Task statement – In the article on linear algebra in machine learning, what problem is used to show how linear algebra helps AI?

Extract to read –
From Vectors to Predictions: Linear Algebra in AI & ML

The machine learning revolution will not be televised: it will be vectorized.- Pete Warden

You ask, the AI answers. It's a dialogue as natural as any conversation. One moment you're asking a complex question, the next, a perfectly crafted response appears. It feels like magic, doesn't it? But behind that seamless interaction lies a hidden world of intricate calculations, a realm where Linear Algebra reigns supreme. A language of vectors, matrices, and transformations; that's what is Linear Algebra all about. It's the silent architect, the unseen force that shapes the AI responses we've come to rely on.

In this article, we'll decode this hidden language, using a classic problem – estimating house prices in New Delhi – to reveal how Linear Algebra empowers AI to understand and respond to our world. Imagine possessing the power to predict the very pulse of the real estate market, to see the hidden patterns that dictate a home's true value. That's the power Linear Algebra unlocks.

We will be using this sample housing prices dataset which is by no means a valid dataset by the scale of data used in machine learning, but it’s good to start small.

Carpet Area (sq ft)	Bedrooms	Locality	Age (years)	Price (lakhs)
800	2	0	10	15
1200	3	1	5	28
1500	3	1	3	32
1000	2	0	8	20
1800	4	1	2	38
2000	4	1	1	42
900	2	0	12	16
1300	3	1	6	30
1600	3	1	4	35
1100	2	0	9	23

Let's start with a simplified scenario: predicting house prices based only on carpet area. In high school geometry, we learned that a straight line can be represented by the equation:

$$wx + b = y$$

Here

y is the y-coordinate (price)

Record excerpts –
crystal & space group & system & method & remark & result \\
\hline
VCrP & P-62m, hexagonal & - & PBEsol+DMFT & - & largest long-lived d-shell local moment in the paramagnetic state 0.232 μ_B; largest instantaneous d-shell moment m_inst 1.908 μ_B; mass enhancement factor 1.294 \\
CuAl2-type FeSn2 & - & +3% shear strain between [100] and [001] & PBEsol+DMFT & - & largest long-lived d-shell local moment in the paramagnetic state 1.172 μ_B; largest instantaneous d-shell moment m_inst 2.003 μ_B; mass enhancement factor 3.140 \\
Ba3Ni & Cmmm & - & PBEsol+DMFT & - & largest long-lived d-shell local moment in the paramagnetic state 0.019 μ_B; largest instantaneous d-shell moment m_inst 0.780 μ_B; mass enhancement factor 1.007 \\
Fe3Co4Si & I4/mmm, tetragonal & - & PBEsol+DMFT & - & largest long-lived d-shell local moment in the paramagnetic state 2.395 μ_B; largest instantaneous d-shell moment m_inst 2.667 μ_B \\
Pb2FeNbO6 & Fm-3m, cubic & - & PBEsol+DMFT & not the ground state & largest long-lived d-shell local moment in the paramagnetic state 4.677 μ_B; largest instantaneous d-shell moment m_inst 4.707 μ_B \\
MgV2O5 & Cmcm, orthorhombic & at 3 GPa & PBEsol+DMFT & - & largest long-lived d-shell local moment in the paramagnetic state 1.012 μ_B; largest instantaneous d-shell moment m_inst 1.591 μ_B \\
Zn2CrO4 & C2/c & on the lattice of Zn2WO4 & PBEsol+DMFT & - & largest long-lived d-shell local moment in the paramagnetic state 1.844 μ_B; largest instantaneous d-shell moment m_inst 2.208 μ_B \\
TlNiScF6 & P312, trigonal & - & PBEsol+DMFT & - & largest long-lived d-shell local moment in the paramagnetic state 1.931 μ_B; largest instantaneous d-shell moment m_inst 1.949 μ_B \\
MnCu4S5 & I-4 & - & PBEsol+DMFT & - & largest long-lived d-shell local moment in the paramagnetic state 1.465 μ_B; largest instantaneous d-shell moment m_inst 2.413 μ_B; mass enhancement factor 2.686 \\
Al2CuGeO5 & P3m1, trigonal & - & PBEsol+DMFT & - & largest long-lived d-shell local moment in the paramagnetic state 0.006 μ_B; largest instantaneous d-shell moment m_inst 0.195 μ_B; mass enhancement factor 1.000 \\
FePt & R-3m, rhombohedral & - & PBEsol+DMFT & - & largest long-lived d-shell local moment in the paramagnetic state 2.547 μ_B; largest instantaneous d-shell moment m_inst 2.781 μ_B \\
CaRhCoP2 & I-4m2, tetragonal & at 12 GPa & PBEsol+DMFT & - & largest long-lived d-shell local moment in the paramagnetic state 0.325 μ_B; largest instantaneous d-shell moment m_inst 1.384 μ_B; mass enhancement factor 1.393 \\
| Compound | Space group | Functional | Reflectance (450 nm) [%] | Reflectance (550 nm) [%] | Reflectance (633 nm) [%] | Reflectance (650 nm) [%] |
|---|---|---|---|---|---|---|
| orthorhombic Ga3Pt4Ca2 | Cmce | DFT-r2SCAN | 47 | 56 | 60 | 61 |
Computed values

Si: silicon with 1 As and 1 B added, and 3 Si removed, structure f88681
functional: PBEsol
energy relative to the starting structure: -0.31 eV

Result – Estimating house prices in New Delhi.